Also fun: when you decide to build your commercial around a rap song, then hire the whitest guy ever to stiffly speak half the lines in it.

Duck: "Aflac!"
Dad: "Pays cash so we don't have to fret."
Baby robins: "Something families should get!"
Worm: "Like a safety net!"

Then the mother robin CASUALLY TOSSES THE SINGING WORM TO HER HUNGRY OFFSPRING, WHERE HE IS INSTANTLY DEVOURED. This might be the most sadistic commercial I've ever seen. I hope that worm had some form of life insurance. Thoroughly unfazed, the mother robin goes on to the next line:

Robin: "Even helps pay deductibles to cover your back, with-"
Duck [using lily pads as turntables]: "A-a-a-a-a-aflac!"

This song was ghostwritten by Jay-Z, right? You can tell me. I'd recognize Hova's style anywhere.

Just for good measure, after the Aflac logo we get a scene of the worm doing the worm while the duck, frogs and robin beatbox. Here's the question: is this supposed to be the same worm? We just saw him become breakfast for those robins. There's no way he's not dead. Maybe the end scene is actually out of chronological order, Pulp Fiction-style (which would fit well with the embarrassingly 90s tone of the rest of the ad), and depicts the worm attempting to impress his various potential predators with some hot breakdancing moves. Sadly, as we know all too well by this point, it didn't work; the mother robin simply waited for an opportune moment to pounce. Perhaps the worm's line in the song was a last-ditch effort to prove to the other creatures that he was too talented to be eaten. Good try, pal, but those hungry chicks are a tough audience.

Tuesday, September 13, 2011

There's always room for creepiness

I've talked before about how much I hate it when advertisers of products that are really geared toward children try desperately to pitch them to adults instead. Well, it probably shouldn't surprise anyone to see this, since Jell-O is a Kraft brand.

First of all, dude, you're an adult. Buy a big tub of whatever brand of chocolate pudding strikes your fancy and eat out of it to your heart's content. By no means are you confined to eating from tiny little two-ounce or whatever pudding cups.

Second of all, "pudding face" is goddamn horrifying and I can't believe Jell-O built an entire campaign around it in the hopes that this would move product. I first came into contact with this campaign via their series of horrible billboards which, I assure you, are like 500 times creepier than this ad is.

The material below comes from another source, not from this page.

r²SCAN+rVV10 with HSE06 band edges predicts that a Te self-interstitial in cubic MgCd<sub>3</sub>Te<sub>4</sub> in P-43m has a zero phonon line (electron capture at charge +1) of 1.67 eV, a relaxation energy (electron capture at charge +1) of 0.21 eV, a mean phonon energy (electron capture at charge +1) of 18 meV, a lower bound on the Huang Rhys factor (electron capture at charge +1) of 11.4, a classical barrier to nonradiative capture (electron capture at charge +1) of 2.53 eV and an emission peak if radiative (electron capture at charge +1) of 1.46 eV. In the lab, SiC (4H, P63mc) shows an electron affinity of 3.4 eV. r²SCAN gives the (11-20) surface of 4H-SiC in P63mc (ending in SiC over SiC, from the bulk band edges) an electron affinity of 3.48 eV. r²SCAN predicts that orthorhombic YVB<sub>4</sub>(0 1 0) surface in Pbam (top layer 2 B, then Y) has a work function of 4.18 eV. HSE06 gives Mg on Zn's site next to Zn on Ga's site in InGaZnO4 in P2/m (an ordered alloy) (remark: shallow levels aren't counted) a highest stable charge of 0 e and a lowest stable charge of -1 e.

These things are fucking terrifying. This is apparently supposed to represent happiness? Unrestrained joy? Guess what, Crispin Porter + Bogusky (yeah, I know, who would have believed they'd be behind another terrible ad campaign) - that's not what I think of! The guy on the right looks like a serial killer. The kids on the left look like evil ventriloquist dummies from some creepy B-movie.

But hey, we're here to talk about this TV ad. So I guess we might as well.

Daughter: "Didn't we have some Jell-O pudding?"

I know this is just something commercials do, and I can't expect them not to, but: no one says the complete brand name of a product out loud like this. Ever.

Daughter: "Dad? Did you eat my Jell-O pudding?"

Did you buy it with your own money? When did this go from "hey, we had some of this product in the house, right?" to "IT IS MINE WHO TOUCHED IT?"

Dad [unconvincingly]: "No."
[Daughter walks over and pulls the paper away from his face.]
Daughter: "Pudding face!"

Dad: "No... I'm just... happy."
Mom: "Only pudding gives you pudding face."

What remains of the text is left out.